Study on intelligent collision avoidance and recovery path planning system for the waterjet-propelled unmanned surface vehicle

Abstract To avoid collision accidents and achieve independent recovery in the cluttered marine environment, this work proposes an intelligent path planning system for a waterjet-propelled unmanned surface vehicle (USV). Unlike the existing works on USV navigation systems, our study focuses on the real-time, smoothness and seaworthiness properties of the path in practical clutter environments. A hybrid A* algorithm with motion primitive constraints is proposed to generate an initial reference path. According to different types of dynamic obstacles, the International Regulations for Preventing Collisions at Sea (COLREGs) rules are used, and a local threat map based on the Apollonius circle is constructed to avoid these obstacles. Together with the motion characteristics of the waterjet-propelled USV, the Reeds-Shepp curve is used to calculate the autonomous recovery path.

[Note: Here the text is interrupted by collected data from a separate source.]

Predictions of a model fitted to DFT (not simulated directly).

When amorphous Nb46Fe31La23 oxide is calculated with ML-r2SCAN meta-GGA (remark: a learned potential made the glass), the static dielectric constant is 21.8. When the Ga₀.₈₁₂₅Al₀.₁₈₇₅P/MgSe₀.₁₂₅S₀.₈₇₅ heterojunction on a (001) GaAs substrate is calculated with ML-HSE06 + spin-orbit coupling (remark: this method failed a lab check), the VBO (Al₀.₁₈₇₅Ga₀.₈₁₂₅P − MgS₀.₈₇₅Se₀.₁₂₅) is 1.97 eV.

Values estimated by a neural network for known or invented materials (not first-principles results):

WNi2Mo in P4/mmm
functional: ML-r2SCAN meta-GGA
CIELAB lightness: 82

rhombohedral FeIn₇Ir₁₈Rh₃Zr₇ in R3m
functional: ML-r2SCAN meta-GGA
solar absorptance at zero transmittance: 43 %

α-B₃O₆Tb
functional: ML-r2SCAN meta-GGA
average volume per atom: 9.7 Å3/atom

trigonal ordered Zr₂MgAs₀.₅P₀.₅ in P3̄m1
functional: ML-r2SCAN meta-GGA
R at λ = 633 nm: 49 %

monoclinic Al₄InTe₉ in C2/m
functional: ML-r²SCAN+rVV10
vib. free energy (50 K): 25 meV atom⁻¹

orthorhombic BCaGaO₄ in Ccc2, N atom occupying an O lattice site, at the chemical potential limit most favorable to the defect
functional: ML-r²SCAN with HSE06 band edges
remark: further charges may be stable
defect formation energy ΔHD,q (q = +2, EF = EV): 0.1 eV

rhombohedral Bi₈Pt₇Sc₈Se in R3m
functional: ML-r2SCAN meta-GGA
average volume per atom: 23 Å3/atom

ZrH2S in R3m
functional: ML-r²SCAN shifted to the HSE06 gap
estimated onset energy in excess of the band gap Eg: 0.12 eV

CaGe₂/c-BN(001) interface
functional: ML-r²SCAN with HSE06 band edges
remark: this method failed a lab check
p-type barrier height: 2.6 eV

cubic CCoGe₂Ta₃ in Fd3̄m
functional: ML-r2SCAN meta-GGA
elastic modulus (E): 339 GPa

La3Au3Bi4 in I-43d, Pb on Bi's site
functional: ML-HSE06 hybrid DFT
remark: further charges may be stable
(0/1-) CTL below the CBM: 0.7 eV

tetragonal ordered Ba₀.₇₅Ca₀.₂₅Ga₅Co in P4/mmm
functional: ML-r2SCAN meta-GGA
bulk modulus divided by modulus of rigidity: 1.7

Ba3Ca2As2Te2 in R-3m
functional: ML-r²SCAN+rVV10
energy separation between the two lowest conduction bands: 0.4 eV

rhombohedral Ba₃Ni₆O₁₃PbSi in R3m
functional: ML-r²SCAN+U
maximum spin moment within an atomic sphere: 1.6 μ_B

TiZnAgF13 in Fd-3m
functional: ML-r²SCAN+rVV10 shifted to the HSE06 gap
n(0): 1.8

monoclinic AsPSnZn in Cc
functional: ML-r2SCAN meta-GGA
bulk modulus divided by modulus of rigidity: 1.7

orthorhombic Al₂B₁₈FeMgNd₃ in Cmcm
functional: ML-r2SCAN meta-GGA
remark: 4f moments left out
maximum spin moment within an atomic sphere: 1.3 μ_B

a-La₀.₇₉Sr₀.₂₁OxNy (N/(N+O) = 0.27)
functional: ML-r²SCAN with HSE06's shift
remark: a learned potential made the glass; this method failed a lab check
index of refraction (n) for 633 nm light: 2.27

tetragonal IrPd₂PtSc in P4/mmm
functional: ML-r2SCAN meta-GGA
ε2 at 5 eV excluding the intraband (Drude) term: 8.0

Ba3WN4 in Pmn21
functional: ML-r2SCAN meta-GGA
intensity of the strongest infrared line: 2320 km/mol

trigonal CeCrO₆Sb in P3̄1c
functional: ML-r²SCAN+U
estimated minimum direct energy gap: 1.2 eV

rhombohedral CaMnO₈Se₂ in R3̄, temperature: 300 K
functional: ML-r²SCAN+U
100 × κC/(κP + κC): 39

tetragonal AlPdY₂ in P4/mmm
functional: ML-r2SCAN meta-GGA
ωp,min: 3.6 eV

monoclinic Cu₂F₂MoO₄ in Pm
functional: ML-r2SCAN meta-GGA
theoretical minimum κL: 1.1 W/(m K)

ML-r²SCAN predicts that Sr4MgV3O12 [Im-3m] has a position of the lowest plasmon resonance of 1.4 eV.
ML-r²SCAN gives YRh$_{2}$Si$_{2}$ [I4/mmm] a position of the lowest plasmon resonance of 16.7 eV.
ML-r²SCAN gives CaSc4Mn3Ag9Ru [I4/mcm] a position of the lowest plasmon resonance of 10.6 eV.
ML-r²SCAN gives TaBi$_{7}$H$_{2}$ [C2/m] a position of the lowest plasmon resonance of 14.5 eV.
ML-r²SCAN predicts that Hf6Zr10Au3N3 [Cm] has a position of the lowest plasmon resonance of 15.6 eV.
ML-r²SCAN predicts that LaPtAgGe$_{2}$ [P4/nmm] has a position of the lowest plasmon resonance of 13.9 eV.
ML-r²SCAN gives Ag$_{3}$V$_{3}$Ir$_{2}$ [R32] a position of the lowest plasmon resonance of 11.4 eV.
ML-r²SCAN gives InAg2SnPt2 [I4mm] a position of the lowest plasmon resonance of 11.9 eV.
ML-r²SCAN predicts that Pd$_{8}$CuAg$_{2}$ [C2/m] has a position of the lowest plasmon resonance of 9.9 eV.
ML-r²SCAN predicts that Mg$_{2}$Pd$_{5}$Au [Pbam] has a position of the lowest plasmon resonance of 13.0 eV.
ML-r²SCAN predicts that Ni3P16Rh21 [R-3m] has a position of the lowest plasmon resonance of 21.8 eV.
ML-r²SCAN gives Sc$_{2}$Ni$_{3}$PdGe$_{4}$ [P$\bar{4}$m2] a position of the lowest plasmon resonance of 17.0 eV.
ML-r²SCAN gives V5Mn4Ru [P4/mmm] a position of the lowest plasmon resonance of 12.8 eV.
ML-r²SCAN predicts that Pd2Cu2Zn7 [Imm2] has a position of the lowest plasmon resonance of 12.6 eV.
ML-r²SCAN predicts that Rh$_{2}$IrSn$_{4}$ [C2/m] has a position of the lowest plasmon resonance of 15.9 eV.
ML-r²SCAN gives Sc6TcPd5 [Cmmm] a position of the lowest plasmon resonance of 11.1 eV.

Formula; Functional; Remark; Electron barrier height [eV]
Y₅Si₃(10-10) (P6₃/mcm)/HfO₂(110) (Fm-3m); ML-r²SCAN+rVV10 with HSE06 band edges; this method failed a lab check; 0.97
TiSi(001) (Pnma)/Ge₂Sb₂Te₅(0001) (P-3m1); ML-r²SCAN+rVV10 with HSE06 band edges; this method failed a lab check; -0.06
R-3m Bi(01-12) on Pnnm OsAs2(101); ML-r²SCAN+rVV10 with HSE06 band edges; this method failed a lab check; 0.80
Ni₂Si(101) (Pnma)/MgGeO₃(110) (C2/c); ML-r²SCAN+rVV10 with HSE06 band edges; this method failed a lab check; 0.59
ZrTe(10-11) (P-6m2)/Ca₃AsN(100) (Pnma); ML-r²SCAN+rVV10 with HSE06 band edges; this method failed a lab check; 0.67
I4/mmm HfH2(101) on Pm-3m BaZrO3(100), fit 3; ML-r²SCAN+rVV10 with HSE06 band edges; this method failed a lab check; 0.65
Fe₂B(101) (I4/mcm)/SiC(110) (F-43m); ML-r²SCAN+rVV10 with HSE06 band edges; this method failed a lab check; 0.62
TiAlN₂(001) (P4/mmm) [rock salt (100)]/Bi₂OS₂(001) (P4/nmm); ML-r²SCAN+rVV10 with HSE06 band edges; this method failed a lab check; -0.66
{"compound": "Mn13Fe2", "space_group": "P-1, #2", "method": "ML-r2SCAN", "mean linear thermal expansion at 300 K [ppm/K]": 15}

Properties predicted by machine learning for materials that may not exist.

NiPtZn6 [P4/mmm]
functional: ML-r2SCAN meta-GGA
reflectance (633 nm): 59.4 %

DyZr3N2 [Imm2]
functional: ML-r2SCAN meta-GGA
reflectance (633 nm): 47.5 %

# Output of a DFT surrogate for real and hypothetical materials (not first-principles results)

rhombohedral Pt15Sc16VO56 (platinum scandium vanadium oxide) (No. 166), evaluated at temperature T = 300 K
functional: ML-r2SCAN
isochoric heat capacity: 2.8 MJ/(m³ K)

monoclinic Tc2AgP2O8 (No. 5), evaluated at temperature T = 300 K
functional: ML-r2SCAN
isochoric heat capacity: 2.3 MJ/(m³ K)

Ca3AsN (Pnma), at 300 K
functional: ML-r2SCAN+rVV10
isochoric heat capacity: 1.7 MJ/(m³ K)

tetragonal KZn4As3 (potassium zinc arsenide) (No. 123), evaluated at temperature T = 300 K
functional: ML-r2SCAN
isochoric heat capacity: 1.8 MJ/(m³ K)

Sr3Mn2O7 (I4/mmm), at 300 K
functional: ML-r2SCAN+U
isochoric heat capacity: 2.7 MJ/(m³ K)

AlSi3Ge3N (Pm), at 300 K
functional: ML-r2SCAN
isochoric heat capacity: 1.8 MJ/(m³ K)

monoclinic ZrAg2Se2S (No. 13), evaluated at temperature T = 300 K
functional: ML-r2SCAN
isochoric heat capacity: 1.7 MJ/(m³ K)

monoclinic Zn4Mn2HfGeO12 (No. 14), evaluated at temperature T = 300 K
functional: ML-r2SCAN+U
isochoric heat capacity: 3.1 MJ/(m³ K)

tetragonal HgAl2S4 (mercury aluminum sulfide) (No. 121), evaluated at temperature T = 300 K
functional: ML-r2SCAN+rVV10
isochoric heat capacity: 1.6 MJ/(m³ K)

rhombohedral Bi2YbO4F (No. 167), evaluated at temperature T = 300 K
functional: ML-r2SCAN
isochoric heat capacity: 2.3 MJ/(m³ K)

tetragonal Zr2IrGaBi2 intermetallic (No. 122), evaluated at temperature T = 300 K
functional: ML-r2SCAN
isochoric heat capacity: 1.7 MJ/(m³ K)

monoclinic CuMoO4 (copper molybdate) (No. 14), evaluated at temperature T = 300 K
functional: ML-r2SCAN
isochoric heat capacity: 2.3 MJ/(m³ K)

Rb2PbTh2Se6 (C2/m), at 300 K
functional: ML-r2SCAN+rVV10
isochoric heat capacity: 1.2 MJ/(m³ K)

MnInAlTeSe3 (P1), at 300 K
functional: ML-r2SCAN+rVV10
isochoric heat capacity: 1.4 MJ/(m³ K)

tetragonal BaZrP2O8 (No. 119), evaluated at temperature T = 300 K
functional: ML-r2SCAN
isochoric heat capacity: 2.0 MJ/(m³ K)

trigonal BiGa4LaK2S14 (No. 143), evaluated at temperature T = 300 K
functional: ML-r2SCAN+rVV10
isochoric heat capacity: 1.5 MJ/(m³ K)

ML-r2SCAN+rVV10 gives O5PbSe2 (C2/c) an electron effective mass of 1.2 m_0. ML-r2SCAN+U predicts that BaBrCoO2 (Cmcm) has an electron effective mass of 2.2 m_0. ML-r2SCAN gives Nb2O18Ra4Ti3Y2 (R-3m) an electron effective mass of 1.8 m_0. ML-r2SCAN+rVV10 predicts that As6Sb4Se18 (P21/c) has an electron effective mass of 0.7 m_0. ML-r2SCAN+rVV10 predicts that Ca(CO3)2·4H2O (Fdd2) has an electron effective mass of 5 m_0. ML-r2SCAN gives Ba2CuIrO6 (I4/mmm) an electron effective mass of 2.1 m_0. ML-r2SCAN gives Ac6CsK3O12Rb2 (Cmcm) an electron effective mass of 0.5 m_0. ML-r2SCAN gives Cs3Gd3O24S2Se4 (Pnnm) an electron effective mass of 3 m_0. ML-r2SCAN+rVV10 predicts that BrClHU (R3m) has an electron effective mass of 4 m_0. ML-r2SCAN gives RbCoZnH6 (P312) an electron effective mass of 1.3 m_0. ML-r2SCAN+rVV10 predicts that As2Ca2Ra (P-3m1) has an electron effective mass of 0.6 m_0. ML-r2SCAN+rVV10 gives BeBiCsTe3 (P21/m) an electron effective mass of 0.4 m_0. ML-r2SCAN+rVV10 predicts that AuGeTe3Y (P31) has an electron effective mass of 0.4 m_0. ML-r2SCAN gives Cu2Ge8S3Se8Si (C2/c) an electron effective mass of 0.5 m_0. ML-r2SCAN gives AlBiNa2S4 (I-4m2) an electron effective mass of 0.3 m_0. ML-r2SCAN+U predicts that MnO3Zr (Immm) has an electron effective mass of 0.7 m_0.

At the ML-r2SCAN+U level, Tm4CoO6 in R-3c, #167 (remark: without LO-TO splitting) shows an ω_max(Γ) of 596 cm-1.

According to ML-r2SCAN+rVV10, Au (111) in Fm-3m, #225 has a work function φ of 5.27 eV.

At the ML-r2SCAN level, Au4AgSn5 in P-3, #147 shows a bulk modulus B of 81 GPa.

According to ML-r2SCAN, LaPaGa2O9 in P21 has a shear modulus of 35.0 GPa.

At the ML-r2SCAN+U level, the (201) surface of YMnInO5 in Pbam shows a valence band maximum below the vacuum level of 5.82 eV.

According to ML-r2SCAN with HSE06 band edges, N on O's site in ZrO2 in Pca21 (remark: further charges may be stable) has a trap level E_t − E_v (0/1-) of 2.17 eV.

According to ML-r2SCAN+rVV10 with HSE06 band edges, monolayer SnS on Cr(110) (remark: this method failed a lab check) has a Schottky barrier to the conduction band of 0.96 eV.

At the ML-r2SCAN+D4 level, the (001) surface of SbSeCl in P212121 shows a valence band maximum below the vacuum level of 6.33 eV.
a-SrSiTaON (28.2 at.% Sr, 15 at.% Si, 2.3 at.% Ta, 36 at.% O and 18.6 at.% N) by ML-r²SCAN (remark: a learned potential made the glass) -> predicted bandgap with tail states 2.44 eV
Ba$_{12}$ScMg$_{45}$ [#166] by ML-r²SCAN -> predicted band gap E$_g$ 0.00 eV
Ca2VB10 [Pbam] by ML-r²SCAN -> enthalpy of formation -0.46 eV atom⁻¹
CaMgSe$_2$ [#160] by ML-r2SCANh -> electronic part of the relative permittivity (ε$_{el}$) 4.98
CsHg$_4$O$_2$N$_2$H$_3$S [#12] by ML-r²SCAN (remark: without LO-TO splitting) -> top zone-centre optical mode 3397 cm⁻¹
Na$_2$Ti$_2$Tc$_2$Se$_9$ [#60] by ML-r²SCAN -> predicted band gap E$_g$ 0.84 eV
Sr$_2$Cu$_3$VO$_5$ [#63] by ML-r2SCAN+U -> bulk modulus B 99 GPa
La$_3$Pt$_4$Zn$_7$ (10$\bar{1}$) [#12] by ML-r2SCAN+rVV10 -> work function Φ 3.49 eV
film of Fm$\bar{3}$m ZrN(100) on P6$_3$/mmc AgAlO$_2$(10$\bar{1}$0) by ML-r2SCAN+rVV10 with HSE06 band edges (remark: this method failed a lab check) -> n-type Schottky barrier height 0.57 eV
EuErHfMgO6 [P2] by ML-r²SCAN (remark: without LO-TO splitting) -> top zone-centre optical mode 689 cm⁻¹
a-Te-Ag (9 at.% Ag, balance Te) by ML-r2SCAN+rVV10 (remark: a learned potential made the glass) -> gravimetric density 6.16 g cm⁻³
RbLi2Au4 [P4/mmm] by ML-r²SCAN -> modulus of rigidity (G) 17.5 GPa
amorphous germanium silicon oxide (Ge$_{0.72}$Si$_{0.28}$O$_2$) by ML-r²SCAN (remark: a learned potential made the glass) -> static k value 5.02
single-layer Bi$_2$Te$_3$ on an In(001) electrode by ML-r2SCAN+rVV10 with HSE06 band edges (remark: this method failed a lab check) -> n-type Schottky barrier height -0.75 eV
amorphous Si75Sb18Al7 oxide by ML-r2SCAN+rVV10 (remark: a learned potential made the glass) -> Young modulus 65 GPa
PtO2N2 [R-3m], Cl on O's site by ML-HSE (remark: further charges may be stable) -> ε(+/0) − E$_v$ 1.69 eV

The performance of the proposed intelligent navigation system is verified in a practical marine environment. The experimental results show that our hybrid A* algorithm outperforms the conventional A* algorithm, and it is easy for the waterjet-propelled USV to follow the final continuous curvature path. It was demonstrated that our method can effectively avoid various static and dynamic obstacles in real time and thus help achieve autonomous recovery.